It is important to keep restating my central purpose on these blogs.
Once again I am demonstrating how mathematical relationships are inherently of a dynamic interactive nature entailing complementary opposite polarities.
In actual experience the key polarities then relate firstly to external (objective) and internal (subjective). We cannot for example have knowledge of a mathematical entity such as a number in an (objective) external manner without the corresponding mental perception of this number which - relatively - is of a (subjective) internal nature. So we cannot therefore in Mathematics have "objective" truth in the absence of corresponding "mental" interpretation (both of which dynamically interact in experience).
Therefore the standard mathematical approach of attempting to treat mathematical objects in an an absolute abstract manner is ultimately untenable. Of course I will readily admit that, very much in the manner of Newtonian Physics, such an assumption can prove extremely valuable in approximating truth in a partial manner. In other words the notion of objective validity in an absolute type manner represents one very useful - though ultimately limiting - interpretation of mathematical truth.
Secondly, all experience (including of course mathematical) necessarily involves the dynamic interaction of the two fundamental poles of whole and part. This can be expressed alternatively as the interaction of quantitative and qualitative, individual and collective and perhaps most crucially of notions of independence and interdependence respectively.
Now, as it stands, the accepted mathematical enterprise is but of a very reduced nature where, in every context, qualitative notions of interdependence are reduced in an independent merely quantitative manner.
Admittedly huge progress has been made, though again necessarily in a limited manner, through its reduced quantitative assumptions.
However, it is doomed ultimately to failure with respect to understanding the key relationship as between the primes and the natural numbers.
So it will take an enormous paradigm shift, such as never has occurred before within Mathematics to start dealing with this fundamental issue in an appropriate manner.
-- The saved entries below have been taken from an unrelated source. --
At the ML-GGA-PBEsol level, a (112)-oriented MgSc₈ surface (Cmcm) shows a surface energy of 1.27 J/m2. According to ML-r2SCAN+rVV10, a (001)-oriented Cu₆TiVSe₈ surface (P4̄m2) has a surface energy of 0.52 J/m2. At the ML-r²SCAN level, a (001)-oriented CaPbTe₂ surface (R3̄m) shows a surface energy of 0.34 J/m2. According to ML-r²SCAN, a (210)-oriented cubic double perovskite strontium gallium tantalate surface has a surface energy of 1.46 J/m2.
ML estimates for possibly hypothetical materials (not simulated directly):

ML-r2SCAN+rVV10 run on amorphous Ti74Nb26 oxide (remark: a learned potential made the glass) finished: density = 4.14 g/cm^3
ML-r2SCAN+rVV10 run on SbTe glass (atomic ratio Sb:Te = 42:58) (remark: a learned potential made the glass) finished: density = 5.87 g/cm^3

Estimates, from a fitted model

For each compound: ML-estimated elastic stiffness constant C12 [GPa]; ML-estimated volume per atom [Å³ per atom]
KCl0.7Br0.3 | 7.2 32.4
F2 | 3.57 15.15
Mo2.91Ge0.09Sb7 | 79 22.1
SrH2O2 | 29.1 11.96
Tb0.97Nb0.03 | 26.0 31.5
Nb0.4Mo0.6 | 151 16.38
DySbO4 | 67 12.74
Cr0.77Hg0.23 | 70 14.37
GaSi3 | 45.9 18.81
Mo3Sb6.3Te0.7 | 75 22.3
MoO2.59F0.41 | 39.6 13.26
NbCoNi | 159 12.93
Ir2FeGa [Fm-3m] | 213 13.60
Mo3Al7 | 91 14.87
Li5Al2 | 18.2 17.23
LuAgSe2 | 42.9 24.1
Mg0.08Co0.92 | 114 11.78
CdAgF3 | 58 14.23
YbGaRu2 | 104 16.30
PtAu4 | 173 16.45
SrCuCl4 | 21.7 24.8
Ba3Si3Fe2O12 | 69 14.44
HgCaF3 | 47.6 15.60
Ta3Sb7 | 56 22.6
Cs4Ag3HgBi2Cl15 | 22.2 30.6
Nd2Ti2S7 | 54 20.5
CoB2O4 | 137 8.62
Nb0.42Cr2.58 | 141 12.77
Sn3TeO9 | 130 11.75
Yb2Zr2O7 [Fd-3m] | 102 12.61
KRbBr2 | 6.0 38.7
Mg0.8Nb0.2PbO3 | 87 12.66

Neural-network predictions for known or invented materials (not simulated directly).

At the ML-r2SCAN level, amorphous ITZO (Sn:Zn:In = 48:29:23) (remark: a learned potential made the glass) shows a static dielectric constant of 15.
At the ML-r2SCAN level, amorphous Ge–Se–S (14 at.% Ge, 78 at.% Se and 8 at.% S) (remark: a learned potential made the glass) shows a static dielectric constant of 8.
According to ML-r2SCAN, amorphous In–Ge–Te (22 at.% In, 38 at.% Ge and 40 at.% Te) (remark: a learned potential made the glass) has a static dielectric constant of 30.
At the ML-r2SCAN level, amorphous aluminum zirconium hafnium oxide (Zr/(Al+Zr+Hf) = 0.19, Hf/(Al+Zr+Hf) = 0.05) (remark: a learned potential made the glass) shows a static dielectric constant of 12.
At the ML-r2SCAN level, amorphous tantalum niobium hafnium oxide (Nb/(Ta+Nb+Hf) = 0.15, Hf/(Ta+Nb+Hf) = 0.13) (remark: a learned potential made the glass) shows a static dielectric constant of 19.
According to ML-r2SCAN, amorphous zinc aluminum gallium oxide (Al/(Zn+Al+Ga) = 0.48, Ga/(Zn+Al+Ga) = 0.03) (remark: a learned potential made the glass) has a static dielectric constant of 10.
At the ML-r2SCAN level, amorphous Mg43S32Ga25 oxide (remark: a learned potential made the glass) shows a static dielectric constant of 8.
According to ML-r2SCAN, amorphous hafnium zirconium lanthanum oxide (Zr/(Hf+Zr+La) = 0.18, La/(Hf+Zr+La) = 0.16) (remark: a learned potential made the glass) has a static dielectric constant of 21.
At the ML-r2SCAN level, amorphous Si58K29B9P4 oxide (remark: a learned potential made the glass) shows a static dielectric constant of 5.3.
According to ML-r2SCAN, amorphous Ba87Hf13 oxide (remark: a learned potential made the glass) has a static dielectric constant of 17.
At the ML-r2SCAN level, amorphous lanthanum silicon aluminum phosphorus oxide (Si/(La+Si+Al+P) = 0.26, Al/(La+Si+Al+P) = 0.17, P/(La+Si+Al+P) = 0.12) (remark: a learned potential made the glass) shows a static dielectric constant of 13.
At the ML-r2SCAN level, amorphous Si79Zn21 oxide (remark: a learned potential made the glass) shows a static dielectric constant of 4.9.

A fitted model's guesses for possibly hypothetical materials.

Calculations on Zr12TlInC6Te4 in P-6 with ML-r2SCAN yield a density of 7.47 g/cm³. Calculations on Sc18VCr3Co3As10 in R3m with ML-r2SCAN yield a permittivity at 633 nm (ε2) of 15.0. Calculations on Au9Zn2Sc in P4/mmm with ML-r2SCAN yield an elastic constant (C44) of 31.1 GPa. Calculations on TaPd2Te3 in Cmmm with ML-r2SCAN+rVV10 yield a mean sound speed of 1.55 km/s.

Estimates, from a fitted model

# ML-estimated band gap [eV]; ML-estimated shear modulus G [GPa]; ML-estimated melting temperature [kelvin]; ML-estimated volume per atom [Å^3]; ML-estimated enthalpy of formation [eV/atom]
HoCsSe2: 3.05 23.6 1731 31.8 -2.0
Ga0.5Si0.5V4S8: 0.37 43.5 1575 17.36 -1.1
CuAlLa3Se7: 2.05 27.8 1498 25.4 -1.7
Nd2Sn0.06Hf0.94S5: 1.56 42.4 1900 20.9 -2.1
InAlCaTe4: 1.43 14.8 1186 32.4 -0.9
BaFeOTe: 1.21 25.0 1579 24.6 -1.7
AlRb3Te3: 2.78 6.6 955 41.7 -1.1
LaPbO2I: 3.31 21.7 1494 23.2 -2.3
V4Ba7TeS16: 1.37 15.9 1408 26.7 -1.7
GaSb0.7P0.3 (#216): 0.99 39.2 1052 25.7 -0.30
K1.6Cs0.4IrCl6: 1.59 6.7 700 27.0 -1.4
ZnK2SiO4: 5.32 29.1 1461 14.67 -2.5
ZrAgRbTe3 (#63): 0.50 13.9 1193 31.4 -0.9
Ba1.9Sr0.1NiMoO6: 2.20 75 2074 13.03 -2.5
K1.8Cu0.2S: 2.24 10.0 1051 31.6 -1.2
ScClC4O10: 5.59 12.6 767 16.34 -1.6
Gd3Yb5O12: 4.59 67 2538 14.27 -3.8
Rb4Sc5Sb7BiSe8: 0.60 18.7 1294 29.8 -1.1
In0.8Ga1.2Se3 (#9): 2.14 18.7 1153 26.2 -0.76
Ge2SeO: 1.57 17.6 802 20.6 -0.73
Ba3PI3Br6: 2.86 8.5 860 36.8 -1.7
La4S3O4: 2.79 38.7 1935 19.73 -3.2
VO2F (vanadium dioxide fluoride): 2.34 29.8 768 12.13 -2.5
BaCu2Ge0.2Sn0.8Se4: 1.60 20.9 1120 26.1 -0.8
Bi2LuTe4Br: 0.59 17.3 1107 32.5 -0.68
Hf0.98Zr0.02S3: 2.14 28.3 1596 20.3 -1.5
Hg0.95Zn0.05S: 1.33 14.6 962 24.2 -0.29
Bi0.68Sb1.32S3: 1.42 17.8 891 24.5 -0.30
MoRb2I6: 1.03 5.7 768 39.9 -0.9
Li0.65Cu1.35ZnSnS4: 1.72 26.3 1217 20.3 -0.73
FeSe1.88S0.12: 0.91 92 1296 16.41 -0.38
TlMgS4: 2.21 20.1 874 22.8 -0.67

In fact as I have been repeatedly stating in these blog entries it requires an inherently dynamic interactive approach based on complementary poles of reference to properly understand the two-way relationship as between the primes and natural numbers.
This therefore requires both an analytic (quantitative) and holistic (qualitative) method of interpreting all mathematical variables. And it has to be said that given the increasingly abstract nature of mathematical developments that the holistic manner of understanding - which in truth is equally important with the analytic - has been all but eliminated in formal terms from Mathematics.
The current obsession to prove the Riemann Hypothesis reflects very much the highly reduced quantitative bias of Mathematics. Here an attempt is made to treat both primes and natural numbers as independent entities in a merely quantitative cardinal manner.
However both the primes and natural numbers equally have an ordinal - as well as cardinal - identity. And whereas the cardinal identity directly focuses on such numbers as independent entities, the ordinal aspect relates by contrast directly to the qualitative notion of number as interdependent (where meaning is necessarily derived from their relationship with other numbers).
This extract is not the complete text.